Kubernetes clusters should be configured to separate network traffic into discrete virtual networks or subnets by sensitivity level. Per-application segmentation might also be possible but at minimum, simply defining networks by sensitivity levels might be sufficient. For example, having virtual networks for customer facing applications separate from those serving internal applications with sensitive traffic should be implemented at a minimum.

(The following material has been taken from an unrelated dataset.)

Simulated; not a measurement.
{"formula": "Fe2B7", "space_group": "Pbam", "property": "pair of antisites", "of": {"defect": "B and Fe on each other's sites", "charge": 0}, "method": {"name": "r²SCAN supercell, relaxed in a fixed cell", "program": "dft", "known_error": "It wasn't checked against measurement; in our tests larger cells changed it by up to 0.52 eV, and may change it by more where the two atoms aren't neighbours or leave their sites."}, "notes": ["Those differ slightly, which adds to the error of any difference between the runs, and can by itself fail a check.", "Two nearby atoms of unlike elements, from among B and Fe, were exchanged in an antiferromagnetic supercell of 216 atoms that repeats every 8.6 Å, and all atoms were relaxed in the fixed cell.", "An element's sites are numbered in the order in which the structure lists them.", "The remaining notes are on the crystal's structure and ground state.", "The measured crystal that matches it was made under high pressure, and may be only metastable at normal pressure.", "r²SCAN puts the magnetic metals Cr, Fe and Co too low in energy beside many of their compounds, so one that has been made can seem unstable, most of all where that element is among its competing phases.", "r²SCAN can give a metal moments that are too large, or that the real one lacks, and can choose the wrong order."], "caution": "The crystal's structure or ground state is in some doubt; see the notes after the results.", "structure": {"cell": {"a": 10.579, "b": 16.985, "c": 2.867}, "sites": [["Fe", "4g", 0.0319, 0.2216, 0], ["Fe", "4g", 0.11, 0.9667, 0], ["Fe", "4h", 0.1784, 0.6215, 0.5], ["Fe", "4h", 0.2336, 0.3843, 0.5], ["B", "4g", 0.0573, 0.5537, 0], ["B", "4g", 0.1004, 0.4451, 0], ["B", "4g", 0.1383, 0.838, 0], ["B", "4g", 0.1444, 0.7195, 0], ["B", "4g", 0.2078, 0.1792, 0], ["B", "4g", 0.2125, 0.2884, 0], ["B", "4g", 0.2116, 0.5223, 0], ["B", "4h", 0.0254, 0.3992, 0.5], ["B", "4h", 0.0375, 0.0478, 0.5], ["B", "4h", 0.0445, 0.7008, 0.5], ["B", "4h", 0.0533, 0.8685, 0.5], ["B", "4h", 0.1082, 0.302, 0.5], ["B", "4h", 0.124, 0.1404, 0.5], ["B", "4h", 0.194, 0.0367, 0.5]], "relaxed_in": "r²SCAN", "starting_structure": "a measured one from the Crystallography Open Database"}, "values": {"energy_to_exchange_two_nearby_atoms_eV": 2.89}, "ground_state": {"method": "r²SCAN", "program": "dft", "energy_above_hull_meV_per_atom": 15, "magnetic_order": "antiferromagnetic", "kind_of_order_is_decided_in_this_method": false}, "notes_on_the_results": {"notes": ["The cheapest pair that stays exchanged is B2–Fe4 (2.26 Å), whose exchange takes 2.89 eV.", "The mean distance to the atoms that were nearest to each site goes from 1.76 to 2.06 Å with Fe on B2's site (4 B, which end at 1.94 to 2.23 Å) and from 2.06 to 1.75 Å with B on Fe4's site (3 B). The distances that shorten by 0.4 Å or more, to under 3.6 Å, are 1 Fe–Fe from 3.09 to 2.60 Å, 1 B–Fe from 2.82 to 2.24 Å, 1 B–Fe from 3.31 to 2.87 Å, 2 B–Fe from 3.90 to 3.41 Å, 2 B–Fe from 4.11 to 3.52 Å, 2 B–B from 3.40 to 2.85 Å and 3 more, which may include new bonds. In all, 1 B and 1 Fe move by 0.6 to 0.7 Å.", "The exchanged atoms' moments: Fe +1.8 μB, against +1.2 on its own site. Each is counted in a sphere whose size follows the atom's shortest bond, so part of a change can come from that. It has a net moment of 0.47 μB.", "A learned potential (PET-OMat) gave DFT its first guesses, and found no other low minimum by pushing the atoms around this pair, leaving aside any in which it goes back. Also relaxed: B1–Fe3 (2.24 Å), 0.30 eV higher; B6–Fe4 (2.18 Å), 0.83 eV higher; B12–Fe4 (1.93 Å), 0.92 eV higher; B3–Fe4 (2.12 Å), 0.97 eV higher; B1–Fe2 (3.82 Å), 1.02 eV higher; B11–Fe4 (2.27 Å), 1.07 eV higher; B7–Fe2 (2.11 Å), 1.10 eV higher; B5–Fe3 (2.11 Å), 1.30 eV higher; B14–Fe4 (3.94 Å) from a pushed guess, 3.72 eV higher; B10–Fe1 (4.72 Å) from a pushed guess, 3.88 eV higher; B14–Fe4 (3.94 Å) from its first guess, 3.93 eV higher; B10–Fe1 (4.72 Å) from its first guess, 3.95 eV higher. Part of that comparison is only on the relaxation's coarser k-points. The calculation didn't finish for B14–Fe4 (2.70 Å), which might be lower. B10–Fe1 (2.11 Å) doesn't count, since on relaxing one of the two atoms goes back to its own site. Further pairs were relaxed only with that potential, which puts B14–Fe3 (1.97 Å), B5–Fe1 (2.00 Å), B11–Fe2 (2.28 Å) and 51 more higher, though it can misrank them.", "The remaining notes are on the crystal's structure and ground state.", "The magnetic order is undecided, since the lowest states are too close to rank with confidence.", "Against the structure on which the magnetic orders were first compared, the lowest one's relaxation shifts atoms by up to 0.10 Å."]}, "run_times": {"this_property": ["Choice of a supercell, 2 runs: 1 to 2 s each on 16 vCPUs.", "The learned potential PET-OMat, relaxations of a supercell with an antisite pair, 2 runs (216 atoms): 3.7 min (3 defect positions) and 8.4 min (64 defect positions) on 16 vCPUs.", "r²SCAN relaxation in a fixed cell, 10 runs (216 atoms, 12 k-points, spin-polarised): from 5.2 min (4 steps) to 34 min (21 steps) on 16 vCPUs (AMD EPYC), summing to 2.1 h.", "r²SCAN single point, 10 runs (spin-polarised): from 33 s (72 atoms, 36 k-points) to 6.8 min (216 atoms, 12 k-points) on 16 vCPUs (AMD EPYC), summing to 48 min.", "r²SCAN single point (216 atoms, 12 k-points, spin-polarised): 1.7 h on 16 vCPUs (AMD EPYC).", "r²SCAN single point, 2 runs (216 atoms, 12 k-points, spin-polarised): 47 min to 2.7 h each on 32 vCPUs.", "r²SCAN single point, with its SCF unconverged, 2 runs (216 atoms, 12 k-points, spin-polarised): 77 to 99 min each on 16 vCPUs (AMD EPYC).", "r²SCAN relaxation in a fixed cell, with its SCF unconverged, 3 runs (216 atoms, 12 k-points, spin-polarised): from 3.5 h to 6.1 h (both of those: 7 steps) on 16 vCPUs (AMD EPYC), summing to 13 h.", "r²SCAN relaxation in a fixed cell (216 atoms, 12 k-points, spin-polarised, 11 steps): 5.6 h on 32 vCPUs (AMD EPYC).", "r²SCAN relaxation in a fixed cell, out of memory (216 atoms, 12 k-points, spin-polarised): 8 s on 32 vCPUs (AMD EPYC).", "r²SCAN single point, 2 runs (216 atoms, 108 k-points, spin-polarised): 24 to 25 min each on 32 vCPUs (Intel Xeon).", "r²SCAN single point, 4 runs (216 atoms, 12 k-points, spin-polarised): 4.8 to 6.5 min each on 16 vCPUs (AMD EPYC), summing to 22 min.", "r²SCAN relaxation in a fixed cell, 7 runs (216 atoms, 12 k-points, spin-polarised): from 5.5 min (5 steps) to 28 min (21 steps) on 16 vCPUs (AMD EPYC), summing to 85 min.", "Together these used 680 vCPU-hours.", "Its runs, timed or not, include those on the perfect crystal."]}}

Taints and tolerances can be used to isolate deployments to specific sets of nodes by sensitivity levels. Organizations should avoid hosting highly sensitive workloads within the same node as those workloads with lower sensitivities. Using separate managed clusters is a safer option. Segmenting containers by purpose, sensitivity and thread posture provides extra protection for sensitive workloads. By segmenting containers this way, it's more difficult for an attacker who has gained access to one segment, to gain access to other segments. This configuration has the added advantage of ensuring residual data such as caches or volume mounts are isolated by sensitivity level.

Kubernetes clusters should be configured to:

  • Provide a secure environment for applications that run on them
  • Ensure nodes are securely added to the cluster
  • Have persistent identities to help ensure security throughout their lifecycle
  • Provide live, accurate information on the state of the cluster, including networking and the nodes within it.

It must be easy for a compromised node to be isolated and removed from the cluster without affecting the performance of the cluster. AKS makes that simple.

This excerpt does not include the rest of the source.